Understanding Confidence in Teradata Explain Plans

I'm a big fan of Carrie Ballinger's Tech Support column in the Teradata Magazine. Carrie is a Teradata Certified Master and works in the Teradata Performance Centre in Los Angeles.

Her latest article came as a revelation to me because I've spent many years working on Teradata systems and I thought I new about Confidence until I read the article. The following is an edited summary, the full article is available here.

Confidence levels indicate the degree to which Statistics are (or are not) available for a given query step. Confidence is driven by statistics and the more complete the statistics, the higher the confidence level will be. Both high and low confidence are perfectly acceptable - both are treated the same for optimizer costing purposes.

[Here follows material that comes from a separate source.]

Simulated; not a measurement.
{"formula": "C6H20N2S6", "space_group": "P2/c", "property": "refractive index and optical absorption", "method": {"name": "r²SCAN+rVV10 by independent particles, moved to HSE06's gap, without excitons, local fields, phonons or spin–orbit coupling", "program": "dft", "known_error": "In our tests on three crystals of molecules or rare-gas atoms the refractive index was 6 to 9% too high, partly because their relaxed cells are denser than the measured ones."}, "notes": ["Local fields, which are strong in a molecule or a molecular ion, would lower the index most along its bonds, and can halve the birefringence.", "The onsets rest on HSE06's gap, which is too narrow in such crystals, and leave out excitons, which lower a real edge and so take back much of that error, or reverse it. In our two tests, that gap lay 0.3 and 0.4 eV above the measured edge of absorption.", "Coordinates of k are in the reciprocal axes of the conventional cell.", "The remaining notes are on the crystal's structure and ground state.", "In a crystal of molecules, the gap in r²SCAN+rVV10 was typically 35 to 45% narrower than by G₀W₀ in our tests."], "values": {"refractive_index_at_long_wavelengths": 1.87, "electronic_permittivity": 3.49, "refractive_index_at_589_nm": 1.95, "refractive_index_at_589_nm_by_polarisation": {"along b": 1.78, "at 8° from c": 1.83, "nearly perpendicular to the bc plane": 2.23}, "birefringence_at_long_wavelengths": 0.323, "birefringence_at_589_nm": 0.448, "abbe_number": 9.8, "onset_of_direct_absorption_at_1_per_μm_eV": 2.88, "onset_above_band_gap_eV": 0.02, "onset_of_direct_absorption_at_10_per_μm_eV": 3.05, "direct_absorption_at_589_nm_per_μm": 0, "efficiency_of_an_ideal_solar_cell_0.5_μm_thick_by_direct_absorption_percent": 5.9}, "structure": {"cell": {"a": 10.18, "b": 5.584, "c": 13.137, "beta": 97.96}, "sites": [["C", "4g", 0.0907, 0.1178, 0.389], ["C", "4g", 0.1961, 0.2477, 0.9662], ["C", "4g", 0.3239, 0.0359, 0.3759], ["H", "4g", -0.0064, 0.0329, 0.3817], ["H", "4g", 0.0977, 0.3251, 0.9646], ["H", "4g", 0.095, 0.2463, 0.3271], ["H", "4g", 0.1135, 0.207, 0.4633], ["H", "4g", 0.1643, 0.1693, 0.8122], ["H", "4g", 0.2269, 0.1581, 0.0393], ["H", "4g", 0.2674, 0.3867, 0.9541], ["H", "4g", 0.3158, 0.1515, 0.3086], ["H", "4g", 0.3532, 0.1393, 0.4457], ["H", "4g", 0.3945, 0.1073, 0.8685], ["N", "4g", 0.1917, 0.0712, 0.8815], ["S", "4g", 0.1412, 0.3892, 0.6829], ["S", "4g", 0.3202, 0.2832, 0.6441], ["S", "4g", 0.4586, 0.4515, 0.1713]], "relaxed_in": "r²SCAN+rVV10", "starting_structure": "a calculated one from the Materials Project"}, "ground_state": {"method": "r²SCAN+rVV10", "program": "dft", "energy_above_hull_meV_per_atom": 81, "magnetic_order": "none"}, "notes_on_the_results": {"notes": ["Every transition is moved up by 0.77 eV, which makes the least direct gap 2.88 eV, as in HSE06. That is also its band gap, to within 0.02 eV.", "The transition across r²SCAN+rVV10's least direct gap, at the zone-boundary point k = (0, 0.5, 0), is weak: its Kane energy 2|p|²/m is 0.69 eV, as a mean over polarisations. The first transition at that point whose mean Kane energy is 1 eV or more lies 2.24 eV higher.", "Some polarisation reaches 1 per μm at 2.88 eV, and at 3.47 eV all of them do, a spread of 0.59 eV. The first polarisation lies at 21° from a and the last along c, 78° apart.", "Up to 10 eV, the mean ε₂, smoothed by 0.1 eV, has 6 peaks, of which the lowest in energy and the most prominent are 1.6 at 3.2 eV, 1.6 at 4.0 eV, 2.2 at 5.7 eV and 3.9 at 8.0 eV.", "Sunlight (AM1.5G) offers 2.7 mA/cm² above the band gap of 2.86 eV, of which a film 500 nm thick on a mirror, with no reflection at its front, absorbs 2.5. With only the radiative loss of a perfect absorber with that gap, a film's efficiency would be 5.9%."]}, "run_times": {"this_property": ["HSE06 single point with band energies (68 atoms, 18 k-points, bands at 6 k-points): 29 s on 32 vCPUs (Intel Xeon).", "r²SCAN+rVV10 single point with independent-particle optics (68 atoms, 24 k-points, 12-point k-mesh for the optics, 263 bands, k·p interpolation between the k-points): 41 s on 16 vCPUs (Intel Xeon).", "r²SCAN+rVV10 single point with independent-particle optics (68 atoms, 24 k-points, 1 k-point for the optics, 90 empty bands): 29 s on 16 vCPUs (Intel Xeon).", "Together these used 34 vCPU-minutes."]}}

Confidence takes the form of four discrete values

High Confidence

High confidence will appear on a step that performs database access if a single predicate exists in the query and statistics exist on the predicate AND the primary index.

Multiple columns in the predicate are allowed, as long as multi-column statistics cover them.

Low Confidence

You get Low Confidence if usable statistics are present (either from collected statistics or random sampling).

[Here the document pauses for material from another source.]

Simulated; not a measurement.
{"formula": "InAsS3", "space_group": "Cmc2_1", "property": "point defect", "of": {"defect": "Ni on As's site"}, "method": {"name": "HSE06 supercell at one k-point, with the atoms held where r²SCAN+rVV10 left them after a search in PBEsol, and corrected for its size", "program": "VASP 6.6.1, with our DFT code for the band gap and the permittivities, and pydefect 0.10.1 for the correction", "known_error": "Twelve levels of V to Ni in five semiconductors, none an oxide or halide, lay 0.2 eV too near the valence band on average and up to 0.75."}, "notes": ["Charges from +1 to −3 were calculated, in a supercell of 50 atoms whose images lie 9.7 Å apart. There, at one mean-value k-point, away from Γ, VASP relaxed 26 defect structures with PBEsol, and then, with r²SCAN+rVV10, the best at each charge that the defect held. A relaxation stops, often at its first step in the second functional, once it is predicted to gain under 4 meV more in the first or 8 meV in the second, and that gain is counted. One that runs out of steps may have up to 50 meV left. The size correction (after Kumagai and Oba) uses a static permittivity of 8 to 96 by axis.", "VASP then ran HSE06 on five of the defect's structures and on the perfect cell, with the atoms held. Those are the states that were stable in r²SCAN or might become so, with any other spin that lay lowest in PBEsol but that neither of the two could hold, and the hybrid hasn't tested any other charge. The valence-band top is the perfect cell's highest level, moved by r²SCAN's step from its k-point to the true top, and the gap of 1.5 eV is HSE06's by our DFT code.", "Where Ni has a partly filled d or f shell, its levels are less sure, since its structures and spins come from semilocal functionals, and a hybrid too can misplace such a shell.", "Only the nearest neighbours are listed, so longer bonds may be left out.", "The remaining notes are on the crystal's structure and ground state.", "The gap in r²SCAN+rVV10 is typically 20 to 30% too narrow, by our tests."], "caution": "Some of these results are doubtful; see the notes after them.", "values": {"host_band_gap_eV": 1.5, "stable_charges": [0, -1, -3], "further_charges_may_be_stable": true, "transition_levels": [{"charges": "0/-1", "above_valence_band_eV": null, "below_conduction_band_eV": null}, {"charges": "-1/-3", "above_valence_band_eV": 1.1, "below_conduction_band_eV": 0.4}]}, "structure": {"cell": {"a": 3.692, "b": 18.704, "c": 6.313}, "sites": [["In", "4a", 0, 0.164, 0], ["As", "4a", 0, 0.3546, 0.001], ["S", "4a", 0, 0.0803, 0.3419], ["S", "4a", 0, 0.2505, 0.6501], ["S", "4a", 0, 0.4137, 0.3225]], "relaxed_in": "r²SCAN+rVV10", "starting_structure": "a calculated one from the Alexandria database"}, "ground_state": {"method": "r²SCAN+rVV10", "program": "our DFT code", "energy_above_hull_meV_per_atom": 40, "magnetic_order": "none"}, "notes_on_the_results": {"notes": ["As the Fermi level rises through the gap, the defect's charge goes from 0 to −1, then −3. (0/−1) isn't settled: at a charge of 0, a further hole may well be held like the one before it, but this method can't show by how much. (−1/−3) lies 1.10 eV above the valence-band top and 0.40 eV below the conduction-band bottom. It takes more than one electron at once (negative U), and there the charge −2 lies 0.52 eV higher. It isn't known whether the defect can turn positive.", "Counting from the valence-band top, the study from r²SCAN+rVV10's energies, in the same gap, has (+1/0) at 0.00 eV; (0/−1) at 0.26 eV; (−1/−3) at 1.07 eV.", "At a charge of −1, with two unpaired electrons and 84% of the atoms' spin on one Ni, it has 6 S at 2.35 to 2.85 Å, where As had 4 S at 2.31 to 2.86 Å, and lies 0.3 Å off the site. At a charge of −3, with two unpaired electrons and 83% of the atoms' spin on one Ni, it has 4 S at 2.29 to 2.45 Å, where As had 3 S at 2.31 to 2.43 Å.", "These further numbers aren't settled. By HSE06's own states, at +1, 0, −1, −2 and −3, (0/−1) lies 0.10 eV inside the valence band."]}, "run_times": {"this_property": ["Our DFT code, r²SCAN single point, 2 runs (10 atoms): 10 s (40 k-points) and 15 s (200 k-points) on 4 vCPUs (AMD EPYC).", "Our DFT code, r²SCAN single point with band energies, 3 runs (10 atoms, 40 k-points): from 10 s (bands at 8 k-points) to 21 s (bands at 63 k-points) on 4 vCPUs (AMD EPYC), summing to 45 s.", "Our DFT code, HSE06 single point with band energies (10 atoms, 100 k-points, bands at 2 k-points): 2.2 min on 16 vCPUs (Intel Xeon).", "Our DFT code, r²SCAN single point with band energies (10 atoms, 135 k-points, bands at 4 k-points): 17 s on 4 vCPUs (Intel Xeon).", "Our DFT code, r²SCAN DFPT Γ-point phonons, permittivity and Born charges with their ground state (10 atoms, 60 k-points, 240-point k-mesh for the density and further k-points of its own for the field's response): 67 s on 16 vCPUs (Intel Xeon).", "pydefect, finite-size charge corrections, 30 runs: 2 to 4 s each on 4 vCPUs (Intel Xeon), summing to 81 s.", "Its runs, timed or not, include those on the perfect crystal, and the semilocal search for the defect's structures."]}}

You'll also get low confidence if;
  • Multiple predicates appear in the query for the table being accessed.
  • No PI statistics are collected
  • The step is a JOIN step
Index Join Confidence

Index Join Confidence will appear in instances when an index is present on one side of the join, but no index or statistics are on the other side.

No Confidence

No Confidence is assigned when no usable statistics exist for a step. No confidence trickles down to subsequent dependant steps, even if they have usable statistics. Subsequent steps may therefore display as No Confidence when in fact they are making use of available statistics.


Thanks to Carrie for shedding light on this.